Arthur M. Sackler Museum at Harvard University
This free-standing new museum, designed by architects James Stirling and Michael Wilford, opened in 1985. Skillfully planned for a constricted site near Harvard Yard, across from the Fogg Museum on Quincy Street, the Arthur M. Sackler Museum was built to house art from the Eastern and Western worlds pre 1200 AD.
Harvard University’s Fogg Museum was established before 1900, moved to a new building on Quincy Street in 1927, and became the premier university museum in the United States for the teaching of art. Its choice holdings, mostly gifts from alumni, could compare with all but the most exceptional museums in the world. However, by the 1970s the building was run down and there was no space to present the superb Asian art, kept in storage. Seymour Slive, Gleason Professor of Fine Art and Director of the Fogg Museum, asked Arthur Sackler for a donation to house the “Oriental” art in a pavilion to be built on the back of the Fogg. After extensive discussions, and a ten-fold funding increase, it was agreed to build a separate museum to house the Asian and Ancient collections.

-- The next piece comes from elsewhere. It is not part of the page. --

Q: What does MS-PBEl give for K4Au4SnGe [C2] (remark: doubtful: it includes the strain energy of another functional's geometry)?
A: The E_f is -0.28 eV/atom.

Task: estimate the LDA result for WMn2GaB4 [Pmmm, no. 47].
Answer: E_f -0.32 eV/atom

Task: estimate the r²SCAN+SOC result for SrAg3 [R-3m, no. 166].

The Sackler Museum includes three floors of galleries on its inner side, and five floors devoted to seminar rooms, offices and curatorial study-storage areas on its outer flank, united by a dramatic central stairway. The galleries contain permanent displays of Oriental, Islamic, Indian and Ancient art, as well as temporary exhibitions. The top floor of galleries employs natural light introduced through a specially designed system of skylights. Also in the Museum are 280-seat auditorium, a library, and service spaces. The design has attracted much attention since it was shown to the public in 1981, and has been acclaimed “the architectural event of the 1980s” by New York Times critic Ada Louise Huxtable, and Philip Johnson declared it to be the most functional museum he had ever seen.